Monotone Contractions
Eleni Batziou, John Fearnley, Spencer Gordon, Ruta Mehta, Rahul Savani
TL;DR
The paper analyzes monotone contractions f: [0,1]^d -> [0,1]^d and focuses on efficiently finding ε-approximate fixed points leveraging monotone structure plus contraction. It introduces DMAC, a discrete surrogate on a grid, and proves DMAC lies in UEOPL by reducing to OPDC, with a verifiable least-fixed-point test to ensure a unique, well-defined solution. A decomposition theorem shows that solving in lower dimensions yields a product-like bound, enabling a 3D algorithm with O(log(1/ε)) queries and polynomial-time per step; this extends to d-dimensional monotone contractions with O((c log(1/ε))^{⌈d/3⌉}) queries.
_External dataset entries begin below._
Calculated properties

crystal; symmetry; method; result
lithium bismuthate; #148; AFQMC on cohesion (against r2SCAN); ΔE_coh (AFQMC − DFT) -0.02 eV/atom
InSiPS₂; #20; r2SCAN+rVV10; mean atomic volume 22.7 Å³ per atom
Nb3InBi; P4/nmm; r2SCAN meta-GGA; mean atomic volume 21.7 Å³ per atom
TiC6; R-3m; r2SCAN+Gutzwiller; ratio of the Gutzwiller effective mass to the band mass 1.13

The approach improves upon prior results for functions that are solely monotone or solely contracting, and directly applies to Shapley stochastic games, placing them in UEOPL and offering faster ε-approximation of game values. Overall, the work reveals that monotone contractions are computationally easier (in UEOPL) than either monotone alone or contracting alone, via a discrete-to-continuous pipeline and a robust decomposition framework.
Abstract
We study functions $f : [0, 1]^d \rightarrow [0, 1]^d$ that are both monotone and contracting, and we consider the problem of finding an $\varepsilon$-approximate fixed point of $f$. We show that the problem lies in the complexity class UEOPL. We give an algorithm that finds an $\varepsilon$-approximate fixed point of a three-dimensional monotone contraction using $O(\log (1/\varepsilon))$ queries to $f$. We also give a decomposition theorem that allows us to use this result to obtain an algorithm that finds an $\varepsilon$-approximate fixed point of a $d$-dimensional monotone contraction using $O((c \cdot \log (1/\varepsilon))^{\lceil d / 3 \rceil})$ queries to $f$ for some constant $c$. Moreover, each step of both of our algorithms takes time that is polynomial in the representation of $f$. These results are strictly better than the best-known results for functions that are only monotone, or only contracting. All of our results also apply to Shapley stochastic games, which are known to be reducible to the monotone contraction problem. Thus we put Shapley games in UEOPL, and we give a faster algorithm for approximating the value of a Shapley game.